Given the skew in the data with x, the obvious first thing to do is use a logisitic regression (wiki link). So I am with whuber on this. I will say that $x$ on its own will show strong significance but not explain away most of the deviance (the equivalent of total sum of squares in an OLS). So one might suggest that there is another covariate apart from $x$ that aids explanatory power (e.g. the people doing the classification or the method used), Your $y$ data is already [0,1] though: do you know if they represent probabilities or occurrence ratios ? If so, you should try a logistic regression using your non-transformed $y$ (before they are ratios/probabilities).
Peter Flom's observation also makes sense given that y is already magically [0,1]. Check plot(density(y));rug(y)
at different buckets of $x$ and see if you see a changing Beta distribution or simply run betareg
. Note that the beta distribution is not an exponential family distribution and thus cannot be modeled with glm
in R and you should use Peter's suggestion.
To give you an idea of what I meant by logistic regression:
# the 'real' relationship where y is interpreted as the probability of success
y = runif(400)
x = -2*(log(y/(1-y)) - 2) + rnorm(400,sd=2)
glm.logit=glm(y~x,family=binomial); summary(glm.logit)
plot(y ~ x); require(faraway); grid()
points(x,ilogit(coef(glm.logit) %*% rbind(1.0,x)),col="red")
tt=runif(400) # an example of your untransformed regression
newy = ifelse(tt < y, 1, 0)
glm.logit=glm(newy~x,family=binomial); summary(glm.logit)
# if there is not a good match in your tail probabilities try different link function or oversampling with correction (will be worse here, but perhaps not in your data)
glm.probit=glm(y~x,family=binomial(link=probit)); summary(glm.probit)
glm.cloglog=glm(y~x,family=binomial(link=cloglog)); summary(glm.cloglog)
EDIT: after reading the comments:
Assume you are looking at the probability of someone agreeing to something ($y=1$ agree, $y=0$ disagree) given an incentive $x$ between 0 and 10 (could be log transformed). There are two people proposing the offer to candidates ("Jill and Jack"). The real model is that candidates have a base acceptance rate and that increases as the incentive increases. But it also depends on who is proposing the offer (in this case we say Jill has a better chance than Jack). Assume that combined they ask 1000 candidates and collect their accept (1) or reject (0) data.
require(faraway)
people = c("Jill","Jack")
proposer = sample(people,1000,replace=T)
incentive = runif(1000, min = 0, max =10)
noise = rnorm(1000,sd=2)
# base probability of agreeing is about 12% (ilogit(-2))
agrees = ilogit(-2 + 1*incentive + ifelse(proposer == "Jill", 0 , -0.75) + noise)
tt = runif(1000)
observedAgrees = ifelse(tt < agrees,1,0)
glm.logit=glm(observedAgrees~incentive+proposer,family=binomial); summary(glm.logit)

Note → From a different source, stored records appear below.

Estimated by a model fitted to DFT

GaN (P63mc), tantalum migration by the interstitial mechanism, wurtzite, charge +4
functional: surrogate r2SCAN
migration enthalpy: 1.61 eV

orthorhombic YF3, -1 state of Br on interstitial sites
functional: surrogate HSE06
long-range migration barrier: 0.85 eV

β-Si3N4, Ti occupying one Si site and a single P atom replacing N on neighbouring sites
functional: ML-predicted HSE06
remark: shallow levels aren't counted
ε(+1/0) referenced to the valence band edge: 1.05 eV

AlN, Sb(i) [+3], wurtzite
functional: ML-r2SCAN
long-range migration barrier: 1.94 eV

diamond cubic Si (Fd-3m), Ag on Si's site next to interstitial Co
functional: estimated HSE06
remark: shallow levels aren't counted
0/-1 level relative to the VBM: 0.8 eV

baddeleyite-type HfO2, defect pair of the copper interstitial and the vanadium interstitial
functional: ML-estimated HSE06 hybrid DFT
remark: shallow levels aren't counted
(3+/2+) defect level below the bottom of the conduction band: 2.71 eV

ZrO2 (P42/nmc), diffusing Co interstitials in charge state +1, tetragonal
functional: estimated r2SCAN
diffusion barrier: 2 eV

InGaZnO4 (P2/m), Ga-on-Zn substitution paired with an extra Fe atom between lattice sites at nearest-neighbour distance, an ordered alloy
functional: ML-estimated HSE06
remark: shallow levels aren't counted
ε(+4/+3) measured down from the conduction band edge: 2.87 eV

α-quartz SiO2, Lu on Si's site next to N on O's site
functional: ML-predicted HSE06
neutral binding energy: 1.59 eV

hafnon, HfSiO4, Ni_Si substitutional defect with N substituting for O as its nearest neighbour
functional: surrogate HSE06
charge-neutral pair binding energy: 1.7 eV

Hf0.5Zr0.5O2 in hafnia's polar orthorhombic form, with Hf and Zr in alternate (001) planes, Mn_i defect next to a single Al atom replacing Hf
functional: ML-estimated HSE06
remark: shallow levels aren't counted
+2/+1 ionization level above the VBM: 2.43 eV

2H-WSe2 (P63/mmc), Li on W's site next to interstitial Li
functional: estimated HSE06
fixed-charge binding energy for Li_W(-3) + Li_i(+1) → Li_W–Li_i(-2): 1.6 eV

From the summary you can see that the model fits quite well. The deviance is $\chi^2_{n-3}$ (std of $\chi^2$ is $\sqrt{2.df}$). Which fits and it beats a model with a fixed probability (difference in deviances is several hundred with $\chi^2_{2}$). It is a bit harder to draw given that there are two covariates here but you get the idea.